Somewhere below are a line with "1.137 states/eV per atom" and a later line with "We ran DFT-LDA". Output exactly those lines and all lines between them.

RECORDED INFORMATION: Begin

LaMnGe (Pmmn), spins parallel; AM05; mean density of states in a window of roughly ±0.4 eV centred on EF 0.960 states/eV per atom; electron spin polarization in an energy window around EF -41.66 %; largest atomic spin magnetic moment 1.965 μB [experimental value: LaMnGe (P4/nmm): ordered moment 3.58 μB (for Mn, 2 K, neutron powder diffraction)]
ordered Zn0.25Hg0.75P2 (C2/m, No. 12), ε_biax = +0.75% in the (100) plane; rev-vdW-DF2 (remark: doubtful: a label or description may not fit the structure that was computed); mean density of states in a window of roughly ±0.4 eV centred on EF 0.183 states/eV per atom
MoSiTa (Pnma, No. 62); DFT (r2SCAN); mean density of states in a window of roughly ±0.4 eV centred on EF 0.631 states/eV per atom
LaYScGaC (Pmmm), -0.8% biaxial strain in the (001) plane; DFT-PBEsol; mean density of states in a window of roughly ±0.4 eV centred on EF 0.554 states/eV per atom; strain-induced change in total energy 1.631 meV atom⁻¹; average in-plane stress (tensile positive) -1.253 GPa
Al2B5N8Sc (P3m1, No. 156); vdW-DF2 (remark: doubtful: the average over energy may be far from the value at the Fermi level itself, and can even change the other way); mean density of states in a window of roughly ±0.4 eV centred on EF 0.196 states/eV per atom
Au2CrNi (I-4m2, No. 119), uniaxial strain ε = -1.2% along [110]; DFT-PBEsol; mean density of states in a window of roughly ±0.4 eV centred on EF 0.886 states/eV per atom; largest atomic spin magnetic moment 3.138 μB; strain-induced change in total energy 1.520 meV atom⁻¹; axial stress under uniaxial loading (tensile positive) -2.768 GPa
MoSeTe3V (P3m1, No. 156); PBEsol+SOC; mean density of states in a window of roughly ±0.4 eV centred on EF 0.433 states/eV per atom; largest atomic spin magnetic moment 0.914 μB; maximum absolute local orbital moment 0.003 μB
Au5Mn (Pmmn, No. 59), AFM stacking of FM (010) layers; DFT (r2SCAN); mean density of states in a window of roughly ±0.4 eV centred on EF 0.300 states/eV per atom; largest atomic spin magnetic moment 4.291 μB; total energy relative to the ferromagnetically initialized calculation 4.54 meV per Mn atom
Se4Te2V3 (P3m1, No. 156), spin polarisation off; r2SCAN-L; mean density of states in a window of roughly ±0.4 eV centred on EF 0.871 states/eV per atom
GaIn2N3Ni9 (P-3m1, No. 164); DFT (r2SCAN); mean density of states in a window of roughly ±0.4 eV centred on EF 0.410 states/eV per atom
Pt4SnTe10 (C2/m, No. 12), under an applied pressure of 3 GPa; DFT (LDA); mean density of states in a window of roughly ±0.4 eV centred on EF 0.383 states/eV per atom
C5GeSi5Sn (Pmm2, No. 25); DFT (r2SCAN); mean density of states in a window of roughly ±0.4 eV centred on EF 0.115 states/eV per atom
CrGa (Pm-3m, No. 221), uniaxial strain ε = +0.8% along [111]; DFT-PBEsol; mean density of states in a window of roughly ±0.4 eV centred on EF 0.915 states/eV per atom; largest atomic spin magnetic moment 2.610 μB; strain-induced change in total energy 0.388 meV atom⁻¹; axial stress under uniaxial loading (tensile positive) 1.363 GPa
GeNi3Pd3Si5 (P4mm, No. 99), uniaxial strain ε = -2.4% along [110]; DFT-PBEsol; mean density of states in a window of roughly ±0.4 eV centred on EF 0.300 states/eV per atom; strain-induced change in total energy 6.069 meV atom⁻¹; axial stress under uniaxial loading (tensile positive) -6.118 GPa
La2NiPdPt8 (P6/mmm, No. 191), ε_biax = +2% in the (10-10) plane; HSEsol; mean density of states in a window of roughly ±0.4 eV centred on EF 0.548 states/eV per atom
Mg2Si (Pnma, No. 62), uniaxial strain ε = +0.8% along [001]; DFT (r2SCAN); mean density of states in a window of roughly ±0.4 eV centred on EF 0.167 states/eV per atom; strain-induced change in total energy 0.473 meV atom⁻¹; axial stress under uniaxial loading (tensile positive) 0.999 GPa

First-principles data

Formula, Space group, Method, Surface energy of the easiest face's energetically favored termination at the upper limit of the B chemical potential [J/m²], Electron work function for the energetically most favorable surface orientation and termination in the boron-rich limit [eV]
hexagonal B4CaNb, P6/mmm, r2SCAN meta-GGA, 1.43, 4.05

Simulation summary

* L12 HfAl3 (111) surface (Pm-3m, no. 221), slab thickness = 11.7 Å: DFT-PBEsol work function 4.5 eV
* Ni2AsBi (11-20) surface (P-6m2, no. 187), slab thickness = 5.7 Å: DFT-PBEsol mean distance to the nearest neighbour 2.422 Å, distance between the film's outermost nuclei 4.275 Å, shortest distance between two atoms 2.337 Å
* rock-salt InN (110) surface, slab thickness = 11.5 Å: DFT-PBEsol surface energy 1.7 J/m²
* In3P2Sb (P3m1, no. 156), neutral P_In defect (next to 4 P), supercell size: 24 atoms, reference: pure elements: MACE-MPA-0 (machine-learned potential) formation energy 1.7 eV
* ordered NbBr3.5Cl0.5 (Cm, no. 8): vdW-DF-cx volume 27 Å³ per atom
* SnZnSe2 (R3m, no. 160), Br_Se defect (next to 3 Sn), 1-in-14 replacement: PBE+D3(BJ) (remark: doubtful: the moment doesn't fit the electron count, so bands are partly filled on this k-mesh) net spin moment of the cell 0.556 μB, largest spin moment on one atom 0.036 μB
* Zr2Si (101) surface (I4/mcm, no. 140), slab thickness = 10.3 Å: DFT-PBE work function 2.9 eV
* MgSc2N2F2 (F-43m, no. 216): DFT-PBE lattice constant a 9.106 Å, density 3.171 g/cm³, mean distance to the nearest neighbour 2.060 Å, mean distance from Mg to its 4 nearest neighbours 2.095 Å
* V4Co3Ni5Sn4 (P-43m, no. 215): DFT-PBE density 8.739 g/cm³, mean distance to the nearest neighbour 2.578 Å, lattice constant a 6.021 Å, mean distance from Co to its 8 nearest neighbours 2.602 Å, mean distance from Ni to its 8 nearest neighbours 2.611 Å
* alpha-Ta: DFT-PBEsol density of states within about 0.4 eV of the Fermi level 1.278 states/eV per atom
* 2-MnP4 (010) surface, slab thickness = 21.7 Å: DFT-PBE (remark: doubtful) work function 5.1 eV
* WC-type NbN: DFT-PBE volume 11 Å³ per atom [experimental value: volume = 10.44 Å³/atom (diffraction)]
* Cu2ScGaO4 (P-3m1, no. 164), Ti_Ga defect, 1-in-4 replacement: hybrid DFT (HSE06) (remark: doubtful: the step to a band edge, which was taken from another method's bands, may not hold here) calculated widest gap near the Fermi level 1.323 eV, calculated gap between filled and empty levels 1.323 eV
* hcp Mn (P6_3/mmc, no. 194): DFT-PBE lattice constant a 2.482 Å, lattice constant c 4.019 Å, density 8.508 g/cm³, mean distance to the nearest neighbour 2.468 Å, shortest distance between two atoms 2.468 Å [experimental value: Mn (α, I-43m): density = 7.43 g/cm³ (298 K)]
* ordered V3Ge0.5Si0.5 (Pm-3, no. 200): DFT-PBE (remark: doubtful) density of states within about 0.4 eV of the Fermi level 1.137 states/eV per atom
* cubic BN (110) surface, slab thickness = 5.1 Å: DFT-PBEsol mean distance to the nearest neighbour 1.482 Å, distance between the film's outermost nuclei 3.804 Å, shortest distance between two atoms 1.455 Å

When rhombohedral Cd2BiTaO6 (R-3) (-3% biaxial strain in the (0001) plane, other dimensions held) is calculated with HSE06@PBE, the calculated smallest direct gap is 3.092 eV.

We ran HSE06@PBE on cubic CsPbF3 (-0.75% biaxial strain in the (001) plane) and found that its calculated smallest direct gap is 3.535 eV.

We ran DFT-LDA on cubic ordered Sn0.125Si0.875 (P-43m) (remark: doubtful: the gap is so narrow that the bands may be crossed or inverted) and found that its calculated smallest direct gap is 0.103 eV.

We ran HSE06@PBE on orthorhombic Ba2In2O5 (Ima2) (-1.5% uniaxial strain along [100]) and found that its calculated smallest direct gap is 2.317 eV. Measurements on Ba2In2O5 (Ima2) find an optical gap of 2.94 eV (at an unstated temperature, by diffuse reflectance spectroscopy, on a polycrystal).

When trigonal ScAl2N3 (P3m1) (on the lattice of GaAl2N3) is calculated with HSE06 hybrid DFT, the calculated smallest direct gap is 4.309 eV.

We ran GGA-PBE on trigonal TiSnS2Se2 (P3m1) (on the lattice of HfSnS2Se2) and found that its calculated smallest direct gap is 0.352 eV.

We ran HSE06@PBE on monoclinic Sn2Ge3SiN8 (C2/m) (-0.8% uniaxial strain along [100]) and found that its calculated smallest direct gap is 2.081 eV.

We ran GW (G0W0 from PBE) on CuAu-ordered AlGaAs2 (P-4m2) (+1% uniaxial strain along [100]) and found that its calculated smallest direct gap is 1.911 eV.

When monoclinic ordered ZnSe0.4Te0.6 (Cm) is calculated with HSE06@PBE, the calculated smallest direct gap is 1.926 eV.

We ran HSE06@PBE on trigonal Hf2ZrS6 (P-3m1) and found that its calculated smallest direct gap is 2.729 eV.

When monoclinic ScGa2AlO6 (Cm) is calculated with GW (G0W0 from PBEsol), the calculated smallest direct gap is 5.266 eV.

When trigonal ScGaAl2N4 (P3m1) (+1.5% biaxial strain in the (0001) plane) is calculated with GW (G0W0 from PBEsol), the calculated smallest direct gap is 4.346 eV.

We ran LDA (VWN) on HfNCl (R-3m) (+2.4% biaxial strain in the (0001) plane) and found that its calculated smallest direct gap is 2.235 eV. Experimentally, unstrained HfNCl (R-3m) has a smallest direct gap of 4.0 eV (powder, optical spectroscopy).

We ran GW (G0W0 from PBE) on 1T-SnSe2 (+0.75% uniaxial strain along [11-20]) and found that its calculated smallest direct gap is 1.226 eV. Measurements on unstrained SnSe2 (P-3m1) find a smallest direct gap of 1.62 eV (optical measurement).

When a sheet of SnBi2Te4 is calculated with HSE03, the calculated smallest direct gap is 1.236 eV.

We ran HSE06@PBE on monoclinic SrGa2As2 (P21/c) (-2% biaxial strain in the (001) plane) (remark: doubtful: the k-points may have missed a band edge, or a crossing of bands) and found that its calculated smallest direct gap is 1.879 eV.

RECORDED INFORMATION: End

*ANSWER SECTION*:
* ordered V3Ge0.5Si0.5 (Pm-3, no. 200): DFT-PBE (remark: doubtful) density of states within about 0.4 eV of the Fermi level 1.137 states/eV per atom
* cubic BN (110) surface, slab thickness = 5.1 Å: DFT-PBEsol mean distance to the nearest neighbour 1.482 Å, distance between the film's outermost nuclei 3.804 Å, shortest distance between two atoms 1.455 Å

When rhombohedral Cd2BiTaO6 (R-3) (-3% biaxial strain in the (0001) plane, other dimensions held) is calculated with HSE06@PBE, the calculated smallest direct gap is 3.092 eV.

We ran HSE06@PBE on cubic CsPbF3 (-0.75% biaxial strain in the (001) plane) and found that its calculated smallest direct gap is 3.535 eV.

We ran DFT-LDA on cubic ordered Sn0.125Si0.875 (P-43m) (remark: doubtful: the gap is so narrow that the bands may be crossed or inverted) and found that its calculated smallest direct gap is 0.103 eV.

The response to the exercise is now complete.